You don’t mess with Unity’s policies

Recently I ran into a problem. Quite well designed system degraded in terms of performance after a few commits. The whole architecture is wired with an infrastructure library written with unity container as a base for dependency injection. One of its features is a simple adding proxies, for instance adding some information to an exception’s data in case of throwing one.
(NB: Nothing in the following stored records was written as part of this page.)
Calculated properties

crystal & symmetry & method & remark & result & expt. \\
\hline
Ag$_2$BeGeS$_4$ & #82 & DFT (r2SCAN) & - & calculated minimum direct energy gap 1.94 eV & - \\
MgCdZn$_2$O$_4$ & #121 & hybrid DFT (HSE06) & - & calculated minimum direct energy gap 2.48 eV & - \\
MgHgCd$_2$Te$_4$ & #121 & hybrid DFT (HSE06) & - & calculated minimum direct energy gap 1.60 eV & - \\
Sr$_6$PbO$_8$ & #225 & hybrid DFT (HSE06) & - & calculated minimum direct energy gap 3.07 eV & - \\
γ-calcium sulfate & #180 & hybrid DFT (HSE06) & - & calculated minimum direct energy gap 7.60 eV & - \\
Cd$_3$ZnTe$_4$ & #121 & hybrid DFT (HSE06) & - & calculated minimum direct energy gap 1.71 eV; calculated electronic band gap E$_g$ with SOC included 1.41 eV & - \\
Tl$_2$HgSiSe$_4$ & #121 & hybrid DFT (HSE06) & - & calculated minimum direct energy gap 1.32 eV & - \\
Cu2MgSiS4 & Pmn21 & hybrid DFT (HSE06) & - & calculated minimum direct energy gap 3.09 eV & band gap = 3.2 eV (orthorhombic) \\
cubic distrontium silicide & #225 & hybrid DFT (HSE06) & - & calculated minimum direct energy gap 0.77 eV; calculated electronic band gap E$_g$ with SOC included 0.74 eV; ρ$_{calc}$ 3.04 g/cm3; formation energy with respect to competing phases 7 meV/atom & - \\
CaPdF$_6$ & #148 & hybrid DFT (HSE06) & - & calculated minimum direct energy gap 4.51 eV & - \\
BiTaO$_4$ (bismuth tantalate) & #2 & hybrid DFT (HSE06) & - & calculated minimum direct energy gap 4.17 eV; calculated electronic band gap E$_g$ with SOC included 3.78 eV & band gap = 3.06 eV (powder, UV-vis diffuse reflectance) \\
CsNd$_2$Ag$_3$Te$_5$ & #63 & hybrid DFT (HSE06) & 4f levels left out & calculated minimum direct energy gap 1.73 eV; calculated electronic band gap E$_g$ with SOC included 1.35 eV & - \\
LiNbO3-type zinc metatitanate & #161 & HSEsol & - & calculated minimum direct energy gap 4.64 eV; ρ$_{calc}$ 5.38 g/cm3; formation energy with respect to competing phases 40 meV/atom & ZnTiO3 (R-3): band gap = 3.1 eV, density = 5.16 g/cm³ \\
Mg$_3$FeO$_4$ & #12 & r2SCAN+U+rVV10 & - & calculated minimum direct energy gap 2.37 eV & - \\
YSc2N3 & C2/m & hybrid DFT (HSE06) & - & calculated minimum direct energy gap 1.79 eV; calculated electronic band gap E$_g$ with SOC included 0.96 eV & - \\
SnSe$_2$ (tin diselenide) & #43 & hybrid DFT (HSE06) & - & calculated minimum direct energy gap 2.40 eV; calculated electronic band gap E$_g$ with SOC included 2.30 eV & SnSe2 (P-3m1): band gap = 1.2 eV (300 K, optical absorption); SnSe2 (phase not stated): smallest direct gap = 1.97 eV (single crystal, 77 K, allowed direct transitions, n-type, optical absorption) \\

The interceptor doing it is quite simple:

public class ExceptionDataAppendingInterceptor : IInterceptor
{
	public void Intercept(IInvocation invocation)
	{
		try
		{
			invocation.Proceed();
		}
		catch (Exception ex)
		{
			ex.AppendMethodCallData(
			    invocation.Method, invocation.Arguments);
			throw;
		}
	}
}

The exension method appending data is a bit more complex but does not add any value to the post.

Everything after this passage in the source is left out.